Hi, @fxd24 . I have not been able to get this to build yet, no. I am hoping someone else who has figured this out before will notice this issue before too long.
You can change the option USE_AVX
to OFF
when build the code, by cmake -DUSE_CUDA=ON -DUSE_AVX=OFF ..
or change the option inside cmake/config.cmake
@VoVAllen After running cmake in the "build" directory with the command you suggested above (i.e. cmake -DUSE_CUDA=ON -DUSE_AVX=OFF ..), I was presented with the following error after running its corresponding make command (i.e. make -j4):
[ 37%] Building C object third_party/METIS/libmetis/CMakeFiles/metis.dir/timing.c.o [ 37%] Building C object third_party/METIS/libmetis/CMakeFiles/metis.dir/util.c.o [ 38%] Building C object third_party/METIS/libmetis/CMakeFiles/metis.dir/wspace.c.o [ 39%] Linking C static library libmetis.a [ 39%] Built target metis 1500-036: (I) The NOSTRICT option (default at OPT(3)) has the potential to alter the semantics of a program. Please refer to documentation on the STRICT/NOSTRICT option for more information. [ 39%] Linking CXX static library libdmlc.a [ 39%] Built target dmlc make: *** [all] Error 2
After running the same make command above with VERBOSE=1, I see the following errors:
make[2]: Leaving directory `/gpfs/alpine/bip198/scratch/acmwhb/Repositories/Lab_Repositories/dgl/build'
Re-run cmake no build system arguments
[ 39%] Built target metis
-- The C compiler identification is XLClang 16.1.1.5
-- The CXX compiler identification is XLClang 16.1.1.5
-- Detecting C compiler ABI info
-- Detecting C compiler ABI info - done
-- Check for working C compiler: /sw/summit/xl/16.1.1-5/xlC/16.1.1/bin/cc - skipped
-- Detecting C compile features
-- Detecting C compile features - done
-- Detecting CXX compiler ABI info
-- Detecting CXX compiler ABI info - done
-- Check for working CXX compiler: /sw/summit/xl/16.1.1-5/xlC/16.1.1/bin/xlC - skipped
-- Detecting CXX compile features
-- Detecting CXX compile features - done
-- Using Python interpreter: python
Traceback (most recent call last):
File "/gpfs/alpine/scratch/acmwhb/bip198/Repositories/Lab_Repositories/dgl/tensoradapter/pytorch/find_cmake.py", line 1, in
CMake Error at CMakeLists.txt:17 (list): list GET given empty list
-- Configuring for PyTorch -- Setting directory to /Torch CMake Error at CMakeLists.txt:22 (find_package): By not providing "FindTorch.cmake" in CMAKE_MODULE_PATH this project has asked CMake to find a package configuration file provided by "Torch", but CMake did not find one.

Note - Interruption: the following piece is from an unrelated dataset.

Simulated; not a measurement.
{"formula": "CrTiF6", "space_group": "P-1", "property": "shifts of the vibrations at Γ with pressure", "method": {"name": "harmonic modes at Γ, from force constants by displacements in r²SCAN+U, in cells with 2% less and more volume, with the shape and atoms relaxed, in the same magnetic order", "program": "The DFT code, with our own scripts for the modes and their slopes", "known_error": "We haven't tested a magnet's slopes against measurement, but in 14 insulators without moments, half of 62 measured slopes, all under 10 cm⁻¹ per GPa, were met within 0.4."}, "notes": ["A Grüneisen parameter is −d ln ν/d ln V, and a slope is that times the frequency over the bulk modulus, both at zero pressure and 0 K.", "In our tests, two codes' Grüneisen parameters differed by up to 0.15 for lines above 170 cm⁻¹, and mostly by up to 0.4 for those from 90 to 150, and none under 90 was compared. For a line near 90 cm⁻¹ that pressure softens fast, they were −5.9 and −4.4.", "Polar modes are taken at their transverse frequencies.", "The cell's angles change too, so the axes' changes needn't add up to the volume's.", "The remaining notes are on the crystal's structure and ground state.", "In our tests on five chlorides and bromides, the gap in r²SCAN with a U was up to 1.5 eV too narrow. We have tested no fluoride, whose gap may be several eV too narrow.", "r²SCAN+U can choose the wrong magnetic order, or give one to a crystal that really has none.", "With a U, an order of the d orbitals can distort a crystal far more than it really does."], "structure": {"cell": {"a": 4.994, "b": 5.044, "c": 5.373, "alpha": 90.02, "beta": 117.6, "gamma": 119.23}, "sites": [["Cr", "1a", 0, 0, 0], ["Ti", "1g", 0, 0.5, 0.5], ["F", "2i", 0.1145, 0.873, 0.7461], ["F", "2i", 0.125, 0.7521, 0.241], ["F", "2i", 0.4903, 0.3572, 0.2376]], "relaxed_in": "r²SCAN+U (U = 1 eV on Cr and 1.4 eV on Ti)", "starting_structure": "a calculated one from the Open Quantum Materials Database"}, "values": {"highest_mode_slope_cm-1_per_GPa": -2.2, "highest_mode_gruneisen_parameter": -0.09, "least_gruneisen_parameter_of_modes_from_50_cm-1": -0.16, "modes": [{"frequency_cm-1": 114, "symmetry": "Ag", "allowed_in": "Raman", "gruneisen_parameter": 4.4, "slope_cm-1_per_GPa": 18.8, "kinetic_energy_and_motion": "F 100%"}, {"frequency_cm-1": 125, "symmetry": "Ag", "allowed_in": "Raman", "gruneisen_parameter": 3.9, "slope_cm-1_per_GPa": 18.2, "kinetic_energy_and_motion": "F 100%"}, {"frequency_cm-1": 186, "symmetry": "Au", "allowed_in": "infrared", "gruneisen_parameter": -0.16, "slope_cm-1_per_GPa": -1.1, "kinetic_energy_and_motion": "F 92%"}, {"frequency_cm-1": 193, "symmetry": "Au", "allowed_in": "infrared", "gruneisen_parameter": 0.01, "slope_cm-1_per_GPa": 0.1, "kinetic_energy_and_motion": "F 95%"}, {"frequency_cm-1": 228, "symmetry": "Au", "allowed_in": "infrared", "gruneisen_parameter": 0.84, "slope_cm-1_per_GPa": 7.2, "kinetic_energy_and_motion": "F 82%"}, {"frequency_cm-1": 231, "symmetry": "Ag", "allowed_in": "Raman", "gruneisen_parameter": 2.79, "slope_cm-1_per_GPa": 24.3, "kinetic_energy_and_motion": "F 100%"}, {"frequency_cm-1": 256, "symmetry": "Au", "allowed_in": "infrared", "gruneisen_parameter": 0.05, "slope_cm-1_per_GPa": 0.5, "kinetic_energy_and_motion": "F 65%, Ti 24%"}, {"frequency_cm-1": 264, "symmetry": "Au", "allowed_in": "infrared", "gruneisen_parameter": 0.05, "slope_cm-1_per_GPa": 0.5, "kinetic_energy_and_motion": "F 53%, Ti 26%, Cr 21%"}, {"frequency_cm-1": 268, "symmetry": "Au", "allowed_in": "infrared", "gruneisen_parameter": 0.28, "slope_cm-1_per_GPa": 2.8, "kinetic_energy_and_motion": "F 57%, Cr 23%, Ti 20%"}, {"frequency_cm-1": 272, "symmetry": "Ag", "allowed_in": "Raman", "gruneisen_parameter": 0.68, "slope_cm-1_per_GPa": 6.9, "kinetic_energy_and_motion": "F 100%"}, {"frequency_cm-1": 291, "symmetry": "Ag", "allowed_in": "Raman", "gruneisen_parameter": 0.92, "slope_cm-1_per_GPa": 10.0, "kinetic_energy_and_motion": "F 100%"}, {"frequency_cm-1": 303, "symmetry": "Ag", "allowed_in": "Raman", "gruneisen_parameter": 0.84, "slope_cm-1_per_GPa": 9.6, "kinetic_energy_and_motion": "F 100%"}, {"frequency_cm-1": 393, "symmetry": "Ag", "allowed_in": "Raman", "gruneisen_parameter": 0.73, "slope_cm-1_per_GPa": 10.8, "kinetic_energy_and_motion": "F 100%; stretches Cr–F and Ti–F"}, {"frequency_cm-1": 417, "symmetry": "Au", "allowed_in": "infrared", "gruneisen_parameter": 0.42, "slope_cm-1_per_GPa": 6.6, "kinetic_energy_and_motion": "Ti 39%, Cr 35%, F 26%; stretches Ti–F"}, {"frequency_cm-1": 429, "symmetry": "Au", "allowed_in": "infrared", "gruneisen_parameter": 0.43, "slope_cm-1_per_GPa": 7.0, "kinetic_energy_and_motion": "Ti 40%, F 33%, Cr 27%; stretches Ti–F"}, {"frequency_cm-1": 437, "symmetry": "Au", "allowed_in": "infrared", "gruneisen_parameter": 0.67, "slope_cm-1_per_GPa": 11.0, "kinetic_energy_and_motion": "Ti 46%, Cr 35%, F 19%; stretches Ti–F"}, {"frequency_cm-1": 498, "symmetry": "Ag", "allowed_in": "Raman", "gruneisen_parameter": 0.16, "slope_cm-1_per_GPa": 3.0, "kinetic_energy_and_motion": "F 100%; stretches Cr–F and Ti–F"}, {"frequency_cm-1": 501, "symmetry": "Au", "allowed_in": "infrared", "gruneisen_parameter": 0.29, "slope_cm-1_per_GPa": 5.5, "kinetic_energy_and_motion": "F 74%, Cr 23%; stretches Cr–F"}, {"frequency_cm-1": 512, "symmetry": "Au", "allowed_in": "infrared", "gruneisen_parameter": 0.24, "slope_cm-1_per_GPa": 4.6, "kinetic_energy_and_motion": "F 75%, Cr 19%; stretches Cr–F and Ti–F"}, {"frequency_cm-1": 517, "symmetry": "Au", "allowed_in": "infrared", "gruneisen_parameter": 0.3, "slope_cm-1_per_GPa": 5.8, "kinetic_energy_and_motion": "F 71%, Cr 27%; stretches Cr–F"}, {"frequency_cm-1": 605, "symmetry": "Ag", "allowed_in": "Raman", "gruneisen_parameter": -0.09, "slope_cm-1_per_GPa": -2.2, "kinetic_energy_and_motion": "F 100%; stretches Cr–F and Ti–F"}], "bulk_modulus_GPa": 27, "percent_change_of_axes_for_1_percent_of_volume": {"a": 0.53, "b": 0.54, "c": 0.1}}, "ground_state": {"method": "r²SCAN+U", "program": "dft", "energy_above_hull_meV_per_atom": 0, "magnetic_order": "antiferromagnetic"}, "notes_on_the_results": {"notes": ["A separate calculation of its harmonic spectrum, by frozen waves, found no imaginary mode at its own wavevectors.", "The remaining notes are on the crystal's structure and ground state.", "The crystal's relaxation began in space group R-3 with 8 atoms in the primitive cell, and didn't keep that symmetry."]}, "run_times": {"this_property": ["r²SCAN+U relaxation in a fixed cell, 9 runs (16 atoms, 200 k-points, spin-polarised): from 34 s (1 step) to 79 s (5 steps) on 16 vCPUs, summing to 7.8 min.", "r²SCAN+U finite-difference Γ-point phonons with their ground state, 3 runs (16 atoms, 72 k-points, spin-polarised): 6.2 to 8.8 min each on 16 vCPUs, summing to 24 min.", "Together these used 8.4 vCPU-hours."]}}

Could not find a package configuration file provided by "Torch" with any of the following names:
TorchConfig.cmake
torch-config.cmake
Add the installation prefix of "Torch" to CMAKE_PREFIX_PATH or set "Torch_DIR" to a directory containing one of the above files. If "Torch" provides a separate development package or SDK, be sure it has been installed.
-- Configuring incomplete, errors occurred! See also "/gpfs/alpine/scratch/acmwhb/bip198/Repositories/Lab_Repositories/dgl/tensoradapter/pytorch/build/CMakeFiles/CMakeOutput.log". make[2]: [CMakeFiles/tensoradapter_pytorch] Error 1 make[2]: Leaving directory `/gpfs/alpine/bip198/scratch/acmwhb/Repositories/Lab_Repositories/dgl/build' make[1]: [CMakeFiles/tensoradapter_pytorch.dir/all] Error 2 make[1]: Leaving directory `/gpfs/alpine/bip198/scratch/acmwhb/Repositories/Lab_Repositories/dgl/build' make: *** [all] Error 2
I believe the reason for the above error is that I am not compiling DGL in a Conda environment. By default, only Python 2 is installed in the default environment (i.e. outside of any Conda or pip environment - that is, globally).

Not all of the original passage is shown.